An incredible 18-month tunnel bore 30 metres below the River Humber has been completed.
National Grid is behind the huge infrastructure project to house a replacement gas pipeline, with 160-metre long machine ‘Mary’ breaking through into a specially constructed shaft at Paull on the North Bank.
She left Goxhill on the South Bank back in April 2018, and since then has excavated 160,000 tonnes of material - mostly chalk – creating a tunnel nearly 5km long and more than 3.5m in diameter.
A team of 40 engineers working around the clock on the £100 million project, representing National Grid and its joint venture contractors Skanska, PORR Bau GmbH and A. Hak.

Steve Ellison, lead project manager for capital delivery at National Grid, said: “Completing the tunnel beneath the Humber is a major milestone for the project team and our project partners.
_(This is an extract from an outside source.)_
- MoReS2Te2 [Imm2], neutral Te vacancy (next to 2 Mo and 1 Re), 24-atom cell: PBE D(E) averaged from about 0.4 eV below to about 0.4 eV above E_F 0.380 states/eV per atom
- Zr2CS MAX phase [P63/mmc], N_C center, 1 in 8: LDA D(E) averaged from about 0.4 eV below to about 0.4 eV above E_F 0.265 states/eV per atom
- Zr2CSn MAX phase: PBE D(E) averaged from about 0.4 eV below to about 0.4 eV above E_F 0.396 states/eV per atom
- rhombohedral MnCo7 [R-3m]: PBEsol D(E) averaged from about 0.4 eV below to about 0.4 eV above E_F 1.345 states/eV per atom, near-E_F spin polarization -57.45 %, maximum spin magnetic moment on a single atom 2.698 μB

It’s the first time a tunnel has been constructed beneath the River Humber and a fantastic achievement for everyone involved.
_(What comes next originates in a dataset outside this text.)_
Calculated properties

metal-insulator-metal stack (amorphous Al2O3, TiN(001) electrodes, O excess of 5.2 atoms/nm²), Al atom (bonded to 4 O at 1.72 to 1.92 Å; 2.7 Å from the defect's centre; 5.3 Å into the amorphous Al2O3 from the electrode's outer plane) at an O vacancy (3.8 Å into the amorphous Al2O3 from the electrode's outer plane) in a stack by r2SCAN ΔSCF (remark: atoms' shifts narrowly missed their lab check; one small model of the interface; the stack has a lower, rebuilt form; the oxide's binding energies are probably too high) => BE(Al 2p) from the Fermi level after calibration against a single measured line 75.22 eV
monoclinic HfO2(001) between Ti3AlC(001) electrodes, added Al atom (bonded to 4 O at 1.77 to 1.82 Å; 2.8 Å into the monoclinic HfO2(001) from the electrode's outer plane) at Al on Hf's site (2.8 Å into the monoclinic HfO2(001) from the electrode's outer plane) in a stack by LAK ΔSCF on r2SCAN geometries (remark: atoms' shifts narrowly missed their lab check; one small model of the interface; the stack's own moments are left out) => BE(Al 2p) from the Fermi level after calibration against a single measured line 75.32 eV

“Over the next few weeks we’ll be dismantling the tunnel boring machine and lifting her out of the ground in sections, ready to be transported back to Germany, where as much as possible will be refurbished and renewed to get her ready for her next tunnelling job.”
It is no mean feat in itself as she is 11 double decker buses long.
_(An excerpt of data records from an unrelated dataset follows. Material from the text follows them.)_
Computed values

clean Cu(111), tetrakis(dimethylamido)hafnium adsorbed on a full inhibitor layer of methanesulfonic acid (bound by MeSO3H → CH3SO3* + ½ H2; 5.4 per nm²), less one molecule per cell,, surface cell area 1.48 nm² by r²SCAN+rVV10 (remark: the inhibitors move aside, over an unknown barrier; the reference layer relaxed to a lower form) → minimum interatomic distance between Hf of the adsorbed molecule and O of the inhibitor layer 2.27 Å, elevation of the precursor's Hf above the highest non-hydrogen atom of the undisturbed layer 1.2 Å, net Bader charge of the adsorbed molecule 0.64 e
bare W(110), HfCl4 adsorbed on a full inhibitor layer of methanesulfonic acid (bound by MeSO3H → CH3SO3* + ½ H2; 6.1 per nm²), less one molecule per cell,, 1.48 nm² cell by r²SCAN+rVV10 → minimum interatomic distance between Hf of the adsorbed molecule and O of the inhibitor layer 2.17 Å, elevation of the precursor's Hf above the highest non-hydrogen atom of the undisturbed layer 2.1 Å, net Bader charge of the adsorbed molecule -0.06 e
amorphous SiO2 with 4.1 OH/nm², HfI4 adsorbed on a full inhibitor layer of acetic acid (bound by AcOH + OH* → C2H3O2* + H2O; 3.4 per nm²), surface cell area 1.45 nm² by r²SCAN+rVV10 (remark: one patch of a glass that a learned potential made; the slab has a lower form) → minimum interatomic distance between Hf of the adsorbed molecule and O of the inhibitor layer 2.18 Å, elevation of the precursor's Hf above the highest non-hydrogen atom of the undisturbed layer -0.1 Å, net Bader charge of the adsorbed molecule -0.02 e
amorphous Ta2O5 with 4.7 OH/nm², tetrakis(dimethylamido)hafnium adsorbed on a full inhibitor layer of acetic acid (bound by AcOH + OH* → C2H3O2* + H2O; 3.9 per nm²), less one molecule per cell,, surface cell area 1.27 nm² by r²SCAN+rVV10 (remark: one patch of a glass that a learned potential made; the slab has a lower form) → minimum interatomic distance between Hf of the adsorbed molecule and O of the inhibitor layer 2.25 Å, elevation of the precursor's Hf above the highest non-hydrogen atom of the undisturbed layer -0.6 Å, net Bader charge of the adsorbed molecule 0.04 e
amorphous MoO3 with an OH density of 4.1 nm⁻², as a model of native Mo oxide, HfCl4 adsorbed on a full inhibitor layer of acetylacetone (enol) (bound by Hacac + OH* → C5H7O2* + H2O; 4.1 per nm²), less one molecule per cell,, surface cell area 1.46 nm² by r²SCAN+rVV10 (remark: a better pose may have been missed; one patch of a glass that a learned potential made; the inhibitor has turned some surface atoms into loose molecules, and may etch; the reference layer relaxed to a lower form) → minimum interatomic distance between Hf of the adsorbed molecule and O of the inhibitor layer 2.27 Å, elevation of the precursor's Hf above the highest non-hydrogen atom of the undisturbed layer -0.3 Å, net Bader charge of the adsorbed molecule -0.10 e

“The next steps for us here under the Humber involve clearing the pipes, cables and ancillary equipment that has been servicing the tunnel boring machine and preparing for the world record breaking pipeline installation early next year,” Mr Ellison added.
In Spring 2020, two hydraulic thrust machines will start the epic task of carefully pushing eight huge 610-metre long and 850 tonne sections of pipe on rollers into the new tunnel from the south side. The pipes will be pushed at about one metre per minute into the tunnel which will have been flooded with water to aid installation.

When one pipe section has been installed, the next will be moved into position, welded to the one in front, and the push will continue until all five kilometres of pipeline is installed beneath the river.
When complete it will be the longest hydraulically inserted pipe in the world, and is described as “a truly incredible feat of engineering for National Grid and its project partners”.
The excavated material has been carefully transported back to the surface, graded and re-processed at the Goxhill slurry treatment plant. The excavated material is being used to help restore a nearby former quarry.
The pipeline, on a critically important link from Easington to the grid, replaces a trenched pipe that had been exposed with shifting river bed conditions.